By Beth Banning
I was asked to cater the lunch at the Artposita at the Carpenter Ranch on Saturday, September 25. I welcomed the opportunity as I have catered for Artposia before and the crowds are always enthusiastic and appreciative eaters! I felt very strongly that I needed to select ingredients in keeping with the spirit of the Carpenter Ranch, the Colorado Art Ranch, and the artists-in-residence who were experiencing such a strong connection to our Yampa Valley. I sought out local produce from the Ranch and local gardeners in Steamboat and Hayden who had an abundance and hoped to plan a menu around my finds. This proved difficult as we had experienced some below-freezing nights in the past week and most had slim-pickens left. Additionally, deer had pillaged my garden just the weekend before.

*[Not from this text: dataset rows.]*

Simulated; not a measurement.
{"formula": "Li3AuS2", "space_group": "Ibam", "property": "relaxed structure and formation energy", "method": {"name": "r²SCAN", "program": "dft", "known_error": "On compounds other than oxides and halides in our tests, it missed measured formation enthalpies by 0.06 eV per atom and volumes by 1.6% on average. Its competing phases and elements may have used any of our builds. Put on one zero, their energies agreed within 0.13 meV per atom in nine of ten, but about one magnetic run in fifty ended in another state."}, "notes": ["A learned potential took the relaxation's first steps, and DFT finished it. No distortion of lower symmetry was looked for, except any that an order of spins or orbitals brings, so the crystal may be unstable against one.", "The values with spin–orbit coupling rest on a further run, with no atom moved. All the others leave it out.", "The hull is built from a list of measured and predicted phases of these elements, in the same method. Most of those were relaxed by a learned potential and then loosely by DFT, which in a few left the potential's cell as it was.", "In our tests the cohesive energies of 22 transition metals missed by 0.4 eV per atom on average, and a compound carries its elements' errors in proportion.", "A label such as Li1 counts that element's sites, in the structure's order.", "The formation energy is relative to bcc Li, fcc Au and orthorhombic S₈.", "The gap in r²SCAN is typically 20 to 30% too narrow, by our tests.", "With spin–orbit coupling a gap in r²SCAN is usually too narrow, so it needn't be nearer the real one than the gap without."], "structure": {"cell": {"a": 5.786, "b": 11.268, "c": 6.295}, "sites": [["Li", "4a", 0, 0, 0.25], ["Li", "8g", 0, 0.2723, 0.25], ["Au", "4d", 0.5, 0, 0], ["S", "8j", 0.2069, 0.1411, 0]], "relaxed_in": "r²SCAN", "before_relaxation": {"source": "a measured one from the Crystallography Open Database", "space_group": "Ibam", "cell": {"a": 5.769, "b": 11.287, "c": 6.281}, "sites": [["Li", "4a", 0, 0, 0.25], ["Li", "8g", 0, 0.27, 0.25], ["Au", "4d", 0.5, 0, 0], ["S", "8j", 0.2075, 0.1405, 0]]}}, "values": {"formation_energy_eV_per_atom": -1.174, "energy_above_hull_meV_per_atom": 0, "cohesive_energy_eV_per_atom": 3.52, "band_gap_eV": 2.39, "gap_is_direct": true, "least_direct_gap_eV": 2.39, "density_g_per_cm3": 4.56, "volume_Å3_per_atom": 17.1, "magnetic_order": "none", "formation_energy_with_spin_orbit_eV_per_atom": -1.169, "band_gap_with_spin_orbit_eV": 2.17, "least_direct_gap_with_spin_orbit_eV": 2.17, "dimensions_of_bonding": 3, "is_polar": false, "nearest_neighbours_Å": {"Au–S": 2.32, "Li–S": 2.47}, "neighbours": {"Li1": "4 S at 2.54 Å [LiS₄ tetrahedron, angles 102 to 124°]", "Li2": "4 S (2 at 2.47 and 2 at 2.51 Å), 2 Li at 2.94 Å and 2 Au at 3.01 Å", "Au": "2 S at 2.32 Å (180° apart) and 4 Li at 3.01 Å", "S": "1 Au at 2.32 Å and 6 Li (2 at 2.47, 2 at 2.51 and 2 at 2.54 Å)"}, "shortest_distances_of_other_pairs_Å": {"Au–Au": 3.15}, "lowest_mixture_of_other_formulas": [{"formula": "Li2S", "space_group": "Fm-3m", "share_of_atoms": 0.5, "formation_energy_eV_per_atom": -1.511, "structure_is_from": "the Materials Project"}, {"formula": "LiAuS", "space_group": "Fddd", "share_of_atoms": 0.5, "formation_energy_eV_per_atom": -0.826, "structure_is_from": "the Materials Project"}], "energy_above_that_mixture_meV_per_atom": -6}, "measured": ["Measured at 153 K: a = 5.769 Å, b = 11.287 Å and c = 6.281 Å (Huang et al., Inorganic Chemistry, 2001; COD 4319430). The relaxed volume is 0.3% larger. In the measured cell, the relaxed fractional coordinates put every atom within 0.03 Å of its measured place.", "Measured: volume 17.04 Å³/atom (153 K, diffraction)."], "notes_on_the_results": {"notes": ["Through its 4 S, Li1 shares edges with 4 Li, and corners with 12 Li (Li–S–Li 100 to 162°). Through its 4 S, Li2 shares edges with 5 Li, and corners with 10 Li (Li–S–Li 100 to 162°). That count leaves out Au.", "Learned potentials relaxed some other structures of this formula and put them higher, and DFT didn't calculate them, so one may still be lower. The nearest are in space groups R-3c and P2_1/c, and are estimated to lie about 50 and 60 meV per atom higher.", "The relaxed crystal is itself among the listed phases, one from the Materials Project, and the Materials Project or the COD lists a sample in its space group.", "No moments survive from a start with parallel spins.", "The band gap is direct, at the zone-boundary point k = (0, 1, 0). Here k is in the reciprocal axes of the conventional cell."]}, "run_times": {"relaxation_and_ground_state": ["r²SCAN single point, 3 runs (12 atoms): from 5 s (32 k-points) to 10 s (200 k-points) on 4 vCPUs (AMD EPYC), summing to 23 s.", "r²SCAN relaxation (12 atoms, 48 k-points, 5 steps): 10 s on 4 vCPUs (AMD EPYC).", "r²SCAN single point with band energies, 2 runs (12 atoms, 48 k-points): 6 s (bands at 18 k-points) and 11 s (bands at 76 k-points) on 4 vCPUs (AMD EPYC).", "r²SCAN+SOC single point with band energies, 2 runs (12 atoms, 32 k-points): 7 s (bands at 9 k-points) and 10 s (with a search for the band edges over many further k-points) on 16 vCPUs (AMD EPYC).", "Together these used 7.9 vCPU-minutes."]}}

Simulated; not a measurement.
{"series": "Thermal ALD on Ru(10-15) with NH3", "what_changes": "the metal's precursor", "about": "These values are gathered from the members' own records, and the series may have further members that aren't given here. A pair of members is compared in the methods that have both. The methods disagree on it if two put it in opposite orders, each by more than any stated margin, and it's otherwise too close to tell if one is within that margin. Signs are counted likewise. A percentage is null where the mean size is within the margin. Agreement between methods doesn't show that they're right.", "quantities": [{"quantity": "the lowest temperature at which the film grows, limited or not, in K", "methods_and_checks": ["Our own mean-field simulations of thermal ALD on one face of the film, every 25 °C from 50 to 650 °C, with rate constants from plane-wave DFT: rev-vdW-DF2's structures and vibrations, and each functional's single points. Doses are 10 Pa of the precursor for 2 s and 100 Pa of each co-reactant for 10 s. optB88-vdW is close kin to rev-vdW-DF2, and RPBE has no dispersion, which can give a molecule a false barrier to landing. The model has only the film's own surface and buries free carbon only where a quantity says so, so it can miss the decomposition that ends a real window. It assumes that by-products never return, so that an uphill cycle can run, that a dose of Si or B limits itself, and that just one layer of a compound film can react in a cycle, and mixes freely. It also assumes that H and a co-reactant's own species don't crowd the precursor's, though in DFT's layers they do. Many windows rest on that, so a note gives rev-vdW-DF2's value with shared crowding where it differs. Each cycle has its own list of steps, whose choice can change a carbon-bearing precursor's growth hundreds of times, and decide whether there is any. A full layer can jam, since a step's products need their whole size in it, which can give a false lack of growth. Growth can be very sensitive to those sizes: making one residue 7% smaller cut one cycle's a hundredfold, and giving fragments that differ only in H their own sizes, in place of one, moved some onsets by over 200 K, in several functionals alike. Growth counts as the film's where it's near its composition, the precursor doesn't go on depositing with its residues, and no one foreign solid stays favoured, with over one atom a nm² of its foreign elements on the face, through all the doses (in unlimited growth, the precursor's). One usually is after some dose, so a real film may be impure. All four functionals put every checked deposition from a halide, a carbonyl or RuO4 too far uphill, by about half of its enthalpy's mean size, so a lack of growth, or etching, may be false even where they agree. This model missed our pass mark against published processes (70% of each outcome right, and temperatures within 50 K, better than guessing their median and 75% in order). So did an earlier version, whose cases guided its changes. It ran at its own doses, on flat faces, and is fitted to no case, but wasn't built blind to any. Growth counted, self-limited or not, at any temperature that the paper tried, unless one foreign solid stayed favoured. The figures are rev-vdW-DF2's. Its new cases are too few for a pass. Of 6 processes that grew the metal, it grew it in 3, but all of those are just old cases with one more dose. In 6 that grew an oxide or a nitride, it grew no metal, but nothing else either. For 7 precursors, its temperatures of decomposition were a mean 226 K from the published ones (43% of the absolute temperature; +162 K with its sign), or 123 K (24%; +37 K) if their carbon can become graphite, against 85 K for guessing their median. Many of the published ones are only upper bounds, and one is disputed. On the old cases, which are no test of the changes, it grew the metal in 19 of the 24 that did (RPBE in 4, and rev-vdW-DF2 in 1 if every adsorbate crowds every other), and wrongly in 3 of the 11 that didn't. It was off by 78 K (16%; +58 K) in 18 lowest reported temperatures of growth, against 47 K for guessing, and by 267 K (50%; +255 K) in 8 of decomposition, or 126 K (24%; +37 K) with graphite, against 86 K. Temperatures outside 50 to 650 °C count as those ends, and without graphite 9 of the 15 precursors didn't decompose below 650 °C. Most of the processes that grew the metal burn the ligands of Ru, Rh or Ir, and none confirms the model's growth from a chloride, or of a silicide or an aluminide."], "members": [{"member": "Ru(C2H5)Cp(CO)2", "note": "With shared crowding, 898 K. The cycles already deposit from 723 K in rev-vdW-DF2 (solid C), 748 K in r²SCAN+rVV10 (solid C) and 698 K in optB88-vdW (solid C), and only the favouring of that solid keeps this from counting. How much of it would form wasn't calculated. In the model all sites are alike, and each fragment and top has the best place that was found, so on this face every site can act as the step's edge, and the terraces have no paths of their own. As the precursor lands, a ligand already lets go of much of its hold on the metal, so its binding includes that, and its first barriers aren't those of the whole molecule. Whether a search finds such a form is partly chance, and can make similar precursors' binding differ by over 2 eV. The precursor's carbon has no sink in the model's main runs, so any that stays shuts the face, and limits the growth by assumption. A lack of deposition by the precursor alone, or a window's upper end, is therefore no sign that it's stable. In the other limit, if its carbon can also become graphite with no barrier, which may be too easy, the precursor alone first goes on depositing at 300 °C in rev-vdW-DF2. Only bare C atoms and chains become graphite, so any other fragments can jam the face, and delay that by over 100 K.", "rev-vdW-DF2": 773.0, "r²SCAN+rVV10": 798.0, "optB88-vdW": 748.0, "RPBE": 673.0}, {"member": "Ru(C6H6)(chd)", "note": "With shared crowding, 898 K. The cycles already deposit from 723 K in rev-vdW-DF2 (solid C), 748 K in r²SCAN+rVV10 (solid C) and 698 K in optB88-vdW (solid C), and only the favouring of that solid keeps this from counting. How much of it would form wasn't calculated. In the model all sites are alike, and each fragment 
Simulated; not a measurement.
{"series": "Adsorption of the compounds MMe3 on TiN(111), with a full layer of NH in the places of the next N", "what_changes": "the central atom M", "about": "These values are gathered from the members' own records, and the series may have further members that aren't given here. A pair of members is compared in the methods that have both. The methods disagree on it if two put it in opposite orders, each by more than any stated margin, and it's otherwise too close to tell if one is within that margin. Signs are counted likewise. A percentage is null where the mean size is within the margin. Agreement between methods doesn't show that they're right.", "quantities": [{"quantity": "adsorption energy, in eV", "methods_and_checks": ["Plane-wave PAW DFT, with one adsorbate in a periodic slab's cell. A learned potential proposed the poses, r²SCAN+rVV10 relaxed the best, and the other functionals took its lowest structure, which they relaxed again on metals and left as it was elsewhere, so another form may be lower in them. Each value is for the lowest structure found in which the adsorbate stays whole, counted from the clean slab and the free adsorbate, and is negative for binding. A member that reacted in every start has no such value, and is missing. Reactions weren't searched for and no barrier was calculated, so a member with no remark on a lower product may be only metastable too. Members can also differ in their cell, as each one's coverage shows, and unlike surfaces in their slab's thickness and in how fully they're ended."], "members": [{"member": "BMe3", "note": "1.1 per nm²; no bond to the surface; its class is unchecked against measurements", "r²SCAN+rVV10": -0.44, "rev-vdW-DF2": -0.38, "vdW-DF2": -0.4}, {"member": "AlMe3", "note": "1.1 per nm²; Al bonded to the surface's N at 2.04 Å; counted from the monomer, though its vapour can be largely dimers; its class is unchecked against measurements", "r²SCAN+rVV10": -1.0, "rev-vdW-DF2": -0.8, "vdW-DF2": -0.47}, {"member": "GaMe3", "note": "1.1 per nm²; no bond to the surface; its class is unchecked against measurements", "r²SCAN+rVV10": -0.61, "rev-vdW-DF2": -0.5, "vdW-DF2": -0.51}, {"member": "InMe3", "note": "1.1 per nm²; In partly bonded to the surface's N at 2.55 Å; its class is unchecked against measurements", "r²SCAN+rVV10": -0.74, "rev-vdW-DF2": -0.56, "vdW-DF2": -0.55}], "agreement": {"margin": 0.05, "all methods": {"on_each_member's_sign": {"agree": 4, "disagree": 0}, "on_each_pair's_order": {"agree": 3, "disagree": 1, "too_close_to_tell": 2}}, "rev-vdW-DF2 against r²SCAN+rVV10": {"on_each_member's_sign": {"agree": 4, "disagree": 0}, "on_each_pair's_order": {"agree": 6, "disagree": 0}, "mean_difference": 0.137, "mean_absolute_difference_as_percent_of_the_mean_size": 19.7, "mean_absolute_difference_in_changes_between_members_as_percent_of_their_mean_size": 27.1}, "vdW-DF2 against r²SCAN+rVV10": {"on_each_member's_sign": {"agree": 4, "disagree": 0}, "on_each_pair's_order": {"agree": 3, "disagree": 1, "too_close_to_tell": 2}, "mean_difference": 0.215, "mean_absolute_difference_as_percent_of_the_mean_size": 30.8, "mean_absolute_difference_in_changes_between_members_as_percent_of_their_mean_size": 86.2}}}]}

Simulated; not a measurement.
{"material": "amorphous Sn₆₅Zn₂₃Si₁₂ oxide", "family": "amorphous oxide semiconductors", "design": {"base": "Sn", "second": "Zn", "second_percent": 23, "third": "Si", "third_percent": 12, "fourth": null, "fourth_percent": 0}, "nominal_atomic_percent": {"O": 63.9, "Si": 4.33, "Sn": 23.47, "Zn": 8.3}, "method": "One cell of this glass, which learned potentials quenched from the melt and DFT then relaxed. One cell's values scatter about the glass's. Springs kept the hot anions from pairing. So fast a quench leaves more disorder than a real glass has, and the composition may really crystallise or unmix. VASP then calculated the cells in r²SCAN+rVV10 at one k-point, without spin. A cell counts as relaxed if no force is over 0.15 eV/Å. A learned potential proposes how the ions follow a strain or a field, and directions in which it slides are pinned. That can leave one cell's modulus a fifth too high. The moduli are Voigt's averages, an upper bound. Neighbours are counted within 1.32 times the cation's usual distance to its three nearest anions, and their means are over the cations. The mean bond length averages each kind of bond's median. The formation energy is from the elements' crystals and molecules, whose runs had their own cutoff and k-meshes, with no correction. The electrons' responses are plain r²SCAN's. The spectrum is of independent electrons on a finer mesh, with the empty bands raised by HSE06's shift. Tauc's line is fitted where α is 30,000 to 200,000 per cm, and no gap is given where it ends well below the cells' lowest transitions. The index is at 633 nm, from ε∞ in a finite field, with that spectrum's dispersion.", "check_against_measurements": {"summary": "Against measurements on dense films and bulk glasses of oxides and oxynitrides, this method's mean error, and its root-mean-square error in a change, were: density 1% low and 5% (45 cases); Young's modulus 18% low and 21% (29 cases); index 1% high and 3% (34 cases); dielectric constant κ 3% low and 37% (76 cases); Tauc gap 13% low and 23% (31 cases, and 1 with no value). Over amorphous materials of all sorts, they were 1% high and 2% for 50 bond lengths, and 1% high and 13% for 53 coordination numbers. No formation energy or thermal conductivity was compared.", "properties": {"density": {"bar": "met", "least_change_taken_as_resolved": "12%"}, "Young's modulus": {"bar": "missed, with an error in a change of 21% (23% among films), against a bar of 11% and 64% for predicting no change", "least_change_taken_as_resolved": "26%"}, "refractive index": {"bar": "missed, with an error in a change of 4.1% among films, against a bar of 3.5% and 19% for predicting no change", "least_change_taken_as_resolved": "7%"}, "dielectric constant κ": {"bar": "missed, with an error in a change of 37% (45% among films), against a bar of 15% and 90% for predicting no change", "least_change_taken_as_resolved": "57%"}, "mean bond length": {"bar": "missed, with an error in a change of 2.7% among films, against a bar of 2% and 22% for predicting no change", "least_change_taken_as_resolved": "4%"}, "mean coordination number": {"bar": "missed, with an error in a change of 13% (15% among films), against a bar of 10% and 69% for predicting no change", "least_change_taken_as_resolved": "17%"}}}, "atoms_in_the_cell": {"O": 62, "Si": 4, "Sn": 23, "Zn": 8}, "density_g_per_cm3": 6.041, "youngs_modulus_gpa": 123.339, "mean_coordination": 5.486, "mean_bond_length_angstrom": 2.024, "formation_energy_ev_per_atom": -1.881, "static_dielectric_constant": 12.285, "tauc_gap_ev": 2.43, "bulk_modulus_gpa": 124.277, "shear_modulus_gpa": 46.209, "hse06_gap_between_levels_at_gamma_ev": 2.314, "failures": [], "structure_from_the_learned_potential": {"cubic_cell_side_angstrom": 10.628, "positions_angstrom": {"O": [[8.672, 4.317, 8.083], [10.06, 1.049, 2.268], [7.73, 2.466, 2.939], [10.089, 9.267, 4.409], [1.333, 2.592, 0.7], [4.066, 2.13, 10.255], [2.304, 0.522, 4.375], [3.184, 0.837, 1.761], [5.09, 10.16, 6.059], [8.158, 6.319, 10.195], [6.11, 5.267, 8.242], [3.07, 5.844, 5.621], [2.384, 8.567, 4.095], [4.361, 0.188, 8.497], [5.321, 0.134, 3.578], [9.577, 7.568, 2.331], [0.625, 0.339, 6.73], [7.782, 10.364, 3.227], [8.211, 0.662, 9.359], [5.01, 6.937, 10.185], [8.411, 9.759, 6.563], [4.668, 2.799, 5.083], [3.812, 4.558, 0.18], [2.42, 3.434, 3.06], [7.341, 8.079, 4.87], [1.47, 7.288, 10.225], [8.641, 9.633, 0.678], [10.358, 5.53, 0.915], [2.831, 6.484, 8.115], [6.92, 1.217, 5.647], [4.675, 7.932, 3.51], [6.755, 3.489, 10.395], [10.364, 9.116, 8.854], [0.787, 9.328, 1.803], [8.12, 7.039, 7.474], [4.795, 5.424, 3.083], [7.737, 3.553, 5.45], [2.441, 9.204, 7.35], [1.259, 3.774, 5.732], [9.431, 1.608, 4.769], [2.323, 10.421, 10.061], [3.819, 4.157, 7.698], [9.663, 3.197, 10.165], [6.091, 2.499, 8.018], [3.029, 1.691, 6.8], [4.214, 9.228, 1.252], [6.785, 9.079, 9.42], [0.457, 7.966, 6.324], [10.109, 3.57, 3.242], [6.256, 0.361, 0.453], [0.264, 5.936, 8.008], [8.894, 1.882, 7.299], [9.233, 5.991, 5.344], [1.158, 6.005, 3.279], [7.538, 5.222, 3.074], [6.071, 5.466, 5.481], [1.44, 3.689, 8.999], [2.922, 6.852, 1.704], [6.84, 7.483, 1.87], [5.42, 7.602, 7.433], [5.277, 2.741, 2.286], [0.442, 1.277, 9.089]], "Si": [[8.296, 2.068, 5.802], [7.494, 10.161, 10.368], [9.314, 2.159, 3.213], [0.546, 2.708, 9.874]], "Sn": [[0.841, 7.288, 1.529], [2.159, 0.452, 8.173], [5.054, 3.729, 9.373], [4.264, 0.142, 10.566], [3.494, 2.922, 1.424], [4.929, 7.354, 1.487], [4.615, 5.877, 6.899], [6.149, 3.853, 3.705], [3.628, 9.908, 3.154], [1.825, 4.779, 7.406], [1.21, 9.611, 5.346], [1.102, 7.794, 8.283], [9.59, 0.028, 7.92], [6.725, 9.96, 4.867], [9.477, 9.658, 2.489], [3.103, 6.495, 3.747], [7.98, 2.716, 9.068], [5.077, 1.453, 6.68], [7.807, 5.238, 6.591], [9.111, 7.982, 5.848], [8.362, 6.191, 1.537], [6.723, 7.148, 9.006], [2.626, 2.5, 4.868]], "Zn": [[9.733, 5.33, 9.468], [1.288, 0.438, 1.063], [6.403, 6.78, 3.853], [0.716, 4.123, 1.932], [3.101, 6.22, 10.105], [6.497, 1.08, 2.282], [4.402, 9.118, 7.526], [10.626, 4.965, 4.543]]}}, "structure_relaxed_by_dft": {"cubic_cell_side_angstrom": 10.62, "positions_angstrom": {"O": [[8.672, 4.311, 8.069], [10.063, 1.047, 2.257], [7.73, 2.469, 2.923], [10.078, 9.262, 4.411], [1.339, 2.603, 0.701], [4.067, 2.128, 10.242], [2.299, 0.522, 4.375], [3.18, 0.838, 1.758], [5.052, 10.155, 6.031], [8.142, 6.309, 10.189], [6.102, 5.259, 8.242], [3.07, 5.846, 5.614], [2.37, 8.551, 4.086], [4.373, 0.181, 8.488], [5.306, 0.128, 3.551], [9.572, 7.567, 2.329], [0.621, 0.337, 6.724], [7.781, 10.359, 3.23], [8.208, 0.67, 9.365], [5.019, 6.931, 10.183], [8.4, 9.752, 6.574], [4.667, 2.798, 5.083], [3.811, 4.561, 0.187], [2.429, 3.439, 3.069], [7.329, 8.076, 4.868], [1.478, 7.314, 10.219], [8.637, 9.621, 0.683], [10.356, 5.535, 0.903], [2.84, 6.477, 8.11], [6.912, 1.202, 5.642], [4.673, 7.931, 3.517], [6.752, 3.486, 10.399], [10.355, 9.103, 8.841], [0.8, 9.324, 1.811], [8.116, 7.032, 7.476], [4.79, 5.415, 3.077], [7.714, 3.541, 5.444], [2.437, 9.198, 7.344], [1.261, 3.776, 5.725], [9.426, 1.605, 4.758], [2.32, 10.42, 10.053], [3.817, 4.138, 7.683], [9.651, 3.199, 10.163], [6.088, 2.493, 8.019], [3.023, 1.697, 6.8], [4.214, 9.215, 1.243], [6.781, 9.076, 9.411], [0.453, 7.95, 6.321], [10.115, 3.57, 3.243], [6.251, 0.363, 0.457], [0.271, 5.922, 8.007], [8.888, 1.885, 7.29], [9.217, 5.992, 5.334], [1.158, 5.995, 3.272], [7.532, 5.211, 3.068], [6.06, 5.457, 5.478], [1.452, 3.659, 8.977], [2.922, 6.845, 1.696], [6.846, 7.485, 1.87], [5.419, 7.594, 7.417], [5.268, 2.739, 2.288], [0.431, 1.266, 9.096]], "Si": [[8.288, 2.057, 5.791], [7.49, 10.157, 10.363], [9.314, 2.161, 3.204], [0.542, 2.706, 9.869]], "Sn": [[0.846, 7.289, 1.527], [2.153, 0.454, 8.166], [5.053, 3.73, 9.371], [4.261, 0.14, 10.554], [3.488, 2.919, 1.422], [4.934, 7.347, 1.496], [4.612, 5.866, 6.897], [6.145, 3.849, 3.701], [3.605, 9.904, 3.138], [1.828, 4.77, 7.403], [1.208, 9.595, 5.347], [1.105, 7.783, 8.275], [9.58, 0.033, 7.919], [6.697, 9.949, 4.846], [9.473, 9.649, 2.492], [3.103, 6.485, 3.741], [7.973, 2.718, 9.06], [5.073, 1.45, 6.678], [7.801, 5.23, 6.584], [9.094, 7.98, 5.854], [8.36, 6.186, 1.538], [6.717, 7.145, 8.998], [2.625, 2.498, 4.868]], "Zn": [[9.724, 5.328, 9.462], [1.265, 0.453, 1.062], [6.407, 6.769, 3.858], [0.736, 4.141, 1.94], [3.099, 6.226, 10.106], [6.498, 1.082, 2.274], [4.4, 9.106, 7.514], [10.61, 4.963, 4.544]]}}, "run_times": ["melt and quench on the learned potential PET-MAD-S 1.6 (with VASP's single points, to correct its pressure), 6 runs (97 to 102 atoms): 1,987 to 4,977 s each on 16 vCPUs (AMD EPYC, Intel Xeon).", "r²SCAN+rVV10 relaxation in VASP, 6 runs (97 to 102 atoms): 606 to 1,525 s each on 16 vCPUs (AMD EPYC, Intel Xeon).", "r²SCAN response to a field in VASP, 4 runs (97 to 102 atoms): 1,547 to 2,581 s each on 16 vCPUs (AMD EPYC, Intel Xeon).", "r²SCAN+rVV10 force constants in VASP, 4 runs (97 to 102 atoms): 1,718 to 1,903 s each on 16 vCPUs (AMD EPYC, Intel Xeon).", "r²SCAN+rVV10 elastic constants in VASP, 6 runs (97 to 102 atoms): 2,121 to 3,631 s each on 16 vCPUs (AMD EPYC, Intel Xeon).", "HSE06 levels in VASP, 4 runs (97 to 102 atoms): 248 to 733 s each on 16 vCPUs (AMD EPYC, Intel Xeon).", "r²SCAN optical spectrum in VASP, 4 runs (97 to 102 atoms): 1,648 to 2,258 s each on 16 vCPUs (AMD EPYC)."]}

My first find was a 10-pound zucchini from Betsy Blakeslee at Carpenter Ranch from which came Chocolate Zucchini Bread. (Always start with chocolate!) Betsy also rounded up and armload of beets, carrots, onions, garlic from Karen Gilroy's garden in Hayden. All but the beets went into a spicy vegetarian chili with the addition of lots of tomatoes, beans and chilis. My artist friend, JoAnn Baker Paul, was visiting a mutual friend and artist, Sue Oehme, one evening before the Artposita and called me saying that I had to come and cut romaine lettuce and spinach that was overflowing from her backyard garden. The lettuce was for the salad that included the beets, as well as beautiful mixed greens from JoAnn's garden. I managed to squeak out scallions and baby beets from my garden which also went into the salad, along with gorgonzola cheese and walnuts. I made a frittata with eggs from JoAnn's backyard hens, Sue's spinach and cherry tomatoes from my lone remaining plant that were dehydrated for intense flavor.
Dessert included Peach Vanilla Bars made with Palisade peaches. Of course, here in the Yampa Valley we can't subsist solely on local foods, so other items were included to round out the meal for these hearty eaters, but getting creative with local foods was a great way to showcase what we can grow here.